Raw, adjective: 7. brutally or grossly frank: a raw portrayal of human passions.


Director Katie Mitchell has another spare, bleak literary/musical adaptation onstage this weekend at Lincoln Center, and ohhh, am I cursing that cross-continental commute.

You'll remember Mitchell as the technologically-savvy artistic mind behind last autumn's similarly literary adaptation of Virginia Woolf's The Waves. She's done it again, albeit sans video, this time in "One Evening," which the NYT calls a "Schubert-Beckett mash-up." Those of you in Manhattan, you've got one more chance to catch the austere soundscape poetry-slash-music production wrapping up tonight.

It's a piece of theater described in so many of my favorite words: "melancholy, bleak, haunting, naturalistic, wrenchingly beautiful." Read the Arts preview from earlier this week, which fleshes out the production vision a bit; Mitchell describes her lyrical motivations there:
The idea in ‘One Evening’ is for the audience to imagine a young man walking through the snow across a changing landscape. That’s the basic aural experience.
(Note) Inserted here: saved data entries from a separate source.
HfMoS3Te (P3m1), -0.8% biaxial strain in the (0001) plane by rVV10 (remark: without LO-TO splitting) -> highest-frequency Γ mode without LO–TO splitting 372 cm^-1
IrSc₂ (I4/mmm) by optPBE-vdW -> V/N 20.3 Å^3/atom
Bi₂ZnF₈ (C2/m) by GW (G0W0 from HSE06) -> computed Eg 7.69 eV
In₂Au₂MgSr (P3̄m1) by optPBE-vdW -> V/N 24.9 Å^3/atom
Ag₂LiSi (Fm3̄m), on the lattice of LiCu2Si by DFT-r2SCAN -> electronic density of states near the Fermi level (within about 0.2 eV) 0.184 states/eV per atom, mean Fermi speed 12.97 10⁵ m/s, Drude ħω_p (rms average over x, y and z) 8.425 eV, ρ0λ averaged over transport directions 9.096 10⁻¹⁶ Ω m²
Be₂MgSeS₂ (Cc), +1.2% uniaxial strain along [001] by DFT-PBEsol -> strain energy per atom 0.751 meV/atom, uniaxial stress σ (positive in tension) 1.145 GPa
hcp lithium metal by PET-OMAD-S (machine-learned potential) -> V/N 20.3 Å^3/atom [observed: volume = 21.34 Å³/atom (78 K, diffraction)]
AlCu₂Rh (F4̄3m) by PET-OMat-S (machine-learned potential) -> E_form -0.38 eV/atom
Ru₃Ta₂La (P4/mmm) by DFT-HSE06 -> V/N 17.8 Å^3/atom
W₂Si₃C₅ (P3m1) by MACE-MPA-0 (machine-learned potential) -> V/N 11.4 Å^3/atom
Nb₂As (I4/mmm) by HISS (remark: doubtful: the cell is unstable against strain in DFT) -> c11 184.1 GPa, c12 237.3 GPa, c13 144.9 GPa, c33 398.1 GPa, c44 73.41 GPa
Ti2CoAl (F-43m) by WC -> net magnetization 0.50 Bohr magnetons per atom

Simulation summary

Crystal	System	Theory	CBM depth below vacuum [eV]	experimental value
m-O$_{2}$Zr	(0 1 0) surface, 10.4 Å thick film	PBE0@PBE	0.97	O2Zr (phase not stated): electron affinity 2.5 eV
Calculated properties

| Formula | Symmetry | Method | Result |
|---|---|---|---|
| SrCa2Ni | Cmcm, orthorhombic | r²SCAN+rVV10 | DOS at E_F 0.54 per eV per atom |
| Mg5Pd2In5 | C2/m, monoclinic | DFT (r2SCAN) | interband ε_2 at 3 eV 7.9; interband ε_2 at 5 eV 3.0 |
| Fe2NiZn | P4mm, tetragonal | DFT (r2SCAN) | magnetization M 1.49 μB/atom |
| ordered Hf0.25Zr0.75Cu | Cm, monoclinic | DFT (r2SCAN) | interband ε_2 at 0.5 eV 96; interband ε_2 at 0.75 eV 59; interband ε_2 at 1 eV 45; interband ε_2 at 1.25 eV 36; interband ε_2 at 1.5 eV 30; interband ε_2 at 2 eV 18 |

crystal & space group & system & functional & remark & result \\
\hline
KFeMo2O8 & P-3m1 & (10-10) surface, 4.9 Å film & PBEsol+DMFT & - & maximum PM-phase persistent d-shell moment 3.322 μ_B; max. instantaneous d moment 3.515 μ_B \\
Co₄B₆O₁₃ & I4̄3m & Fe-on-Co substitution, 1/8 substitution & PBEsol+DMFT & not the ground state & maximum PM-phase persistent d-shell moment 3.841 μ_B; max. instantaneous d moment 3.861 μ_B \\
V₃Al & Pm3̄n & Ru-on-Al substitution, 1/8 substitution & PBEsol+DMFT & - & maximum PM-phase persistent d-shell moment 0.413 μ_B; max. instantaneous d moment 1.935 μ_B \\
Ba3Nb4O12 & Im-3m & - & PBEsol+DMFT & - & maximum PM-phase persistent d-shell moment 0.111 μ_B; max. instantaneous d moment 1.420 μ_B \\
Fe₂Si & P3̄m1 & Pt-on-Si substitution, 1/12 substitution & PBEsol+DMFT & - & maximum PM-phase persistent d-shell moment 2.302 μ_B; max. instantaneous d moment 2.579 μ_B \\
Co2Ni3 & I4/mmm & (110) surface, 5.2 Å film & PBEsol+DMFT & - & maximum PM-phase persistent d-shell moment 1.703 μ_B; max. instantaneous d moment 1.895 μ_B \\
Ti₂Al₃ & Fmmm & - & PBEsol+DMFT & - & maximum PM-phase persistent d-shell moment 0.207 μ_B; max. instantaneous d moment 1.644 μ_B; quasiparticle mass enhancement 1.194 \\
TiTaWAl(110) surface & P4mm & 4.6 Å slab & PBEsol+DMFT & - & maximum PM-phase persistent d-shell moment 0.181 μ_B; max. instantaneous d moment 1.608 μ_B; quasiparticle mass enhancement 1.061 \\
CrIr₂Rh & I4̄m2 & neutral Ir monovacancy (site 1 of 2), calculated in a cell of 32 atoms & PBEsol+DMFT & - & maximum PM-phase persistent d-shell moment 1.940 μ_B; max. instantaneous d moment 2.755 μ_B \\
MoSi2O6 & C2/c & neutral Si-on-Mo antisite, 36-atom cell & PBEsol+DMFT & - & maximum PM-phase persistent d-shell moment 0.714 μ_B; max. instantaneous d moment 1.662 μ_B \\
K₂FeO₆I & Fm3̄m & neutral O monovacancy, calculated in a cell of 40 atoms & PBEsol+DMFT & not the ground state & maximum PM-phase persistent d-shell moment 4.673 μ_B; max. instantaneous d moment 4.706 μ_B \\
Ti₂Ru₄Ni₂Al₃Si & I4mm & - & PBEsol+DMFT & - & maximum PM-phase persistent d-shell moment 0.067 μ_B; max. instantaneous d moment 1.559 μ_B; quasiparticle mass enhancement 1.137 \\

You literally hear footsteps, breathing. The songs and the poems are the thoughts in his head.” (This scenario is precisely that of Schubert’s song cycle.)
You'll find details there about the performers (solo tenor, solo upright piano, and actor Stephan Dillane reciting Beckett's poetry), as well as several audio clips of the haunting tenor and piano duets. Then click on over to Anthony Tommasini's mostly-positive review, which emphasizes the realistic immediacy of the natural sound effects and the poetic English translations.

It's not exactly the Nutcracker, but who wants tumbling bon-bons and Clara and the Rat King hopping around all the time, anyway? This austere, melancholy production seems much more suited to the feel of the world these days. See it.